Event $$A : (1 < X < 4).$$ In words, $$X$$ must be strictly greater than $$1$$ and strictly less than $$4$$, so the possible values are $$X = 2$$ or $$X = 3$$.

Event $$B : (X < 3).$$ This means $$X$$ can be $$1$$ or $$2$$.

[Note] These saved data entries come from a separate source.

Task: estimate the r²SCAN result for V$_{2}$Ce$_{3}$N$_{7}$ in I4/mmm.
Answer: density 7.20 g/cm³, energy above competing phases 57 meV/atom, cohesive energy 5.96 eV/atom and states at Fermi level 0.29 per eV per atom

Task: estimate the r2SCAN+rVV10 result for Ti$_{5}$Te$_{4}$ in I4/m.
Answer: shear modulus 27 GPa and Young's modulus 70 GPa

Task: estimate the r2SCAN+rVV10 result for NbBaNa$_{3}$O$_{5}$ in C2/m.
Answer: density 4.27 g/cm³, energy above competing phases 0 meV/atom and cohesive energy 5.21 eV/atom

Q: What does GGA-PBE give for hexagonal V$_{2}$N?
A: The volume is 10 Å³/atom.

Q: What does r2SCAN+rVV10 give for CoNi$_{2}$Se$_{3}$ in P6$_{3}$/mcm?
A: The largest atomic moment is 2.07 μB, the magnetisation is 0.08 T and the size of the spin polarisation at Fermi level is 13 %.

Q: What does r²SCAN give for TiV2Mo3B4 in Amm2?
A: The shear modulus is 207.9 GPa and the Young's modulus is 502 GPa.

Task: estimate the GGA-PBE result for SnNiTa in F-43m.
Answer: density 11.00 g/cm³, energy above competing phases 138 meV/atom, cohesive energy 5.42 eV/atom and states at Fermi level 0.91 per eV per atom

Q: What does GGA-PBE give for MnU$_{3}$Sb$_{5}$ in P6$_{3}$/mcm?
A: The density is 10.39 g/cm³, the energy above competing phases is -8 meV/atom, the cohesive energy is 4.27 eV/atom and the states at Fermi level is 1.81 per eV per atom.

Task: estimate the r²SCAN result for MgY$_{3}$B$_{5}$ in R-3m.
Answer: volume 15 Å³/atom

Q: What does r²SCAN give for EuSi in Cmcm?
A: The magnetic moment is 3.6 μB/atom.

Q: What does HSE give for Au$_{2}$Cs$_{4}$O in I4/mmm?
A: The computed band gap is 1.4 eV.

Task: estimate the r²SCAN result for Fe5CoP2 in P1.
Answer: formation energy -0.3 eV/atom

Task: estimate the GGA-PBE result for BeCo$_{3}$Mn$_{3}$B$_{2}$ in P-6.
Answer: formation energy -0.3 eV/atom

Q: What does r²SCAN give for TiBaO$_{3}$ in P4$_{1}$?
A: The density is 5.95 g/cm³, the energy above competing phases is -41 meV/atom and the cohesive energy is 6.46 eV/atom.
As measured, TiBaO3 (tetragonal, P4mm) has a density of 5.9988 g/cm³ (single crystal, 298 K).

Task: estimate the GGA-PBE result for Ba2InBSe5 in P2/m.
Answer: magnetic moment 0.0 μB/atom

Q: What does r²SCAN give for ScMn$_{2}$NaO$_{6}$ in P2$_{1}$/m?
A: The magnetic moment is 0.0 μB/atom.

The conditional probability we want is

$$p = P\!\bigl(1 < X < 4 \,\bigl|\, X < 3\bigr) = P(A\,|\,B).$$

The definition of conditional probability says

$$P(A\,|\,B) = \frac{P(A \cap B)}{P(B)}.$$

So, we need both $$P(A \cap B)$$ and $$P(B).$$

The intersection $$A \cap B$$ consists of those $$X$$ that satisfy both conditions simultaneously. Event $$A$$ allows $$X = 2, 3,$$ while event $$B$$ allows $$X = 1, 2.$$ The only common value is $$X = 2.$$ Therefore

$$P(A \cap B) = P(X = 2) = 2K.$$

Next, for the denominator, we compute the probability of $$B$$:

$$P(B) = P(X = 1) + P(X = 2) = K + 2K = 3K.$$

Substituting these two results into the conditional-probability formula, we have

$$p = \frac{P(A \cap B)}{P(B)} = \frac{2K}{3K}.$$

The factor $$K$$ cancels, giving

$$p = \frac{2}{3}.$$

Now the problem states that $$5p = \lambda K$$. Substituting $$p = \dfrac{2}{3}$$ on the left and $$K = \dfrac{1}{9}$$ on the right, we get

$$5 \times \frac{2}{3} = \lambda \times \frac{1}{9}.$$

This simplifies to

$$\frac{10}{3} = \frac{\lambda}{9}.$$

Multiplying both sides by $$9$$ to isolate $$\lambda$$, we obtain

$$\lambda = 9 \times \frac{10}{3} = 3 \times 10 = 30.$$

So, the answer is $$30$$.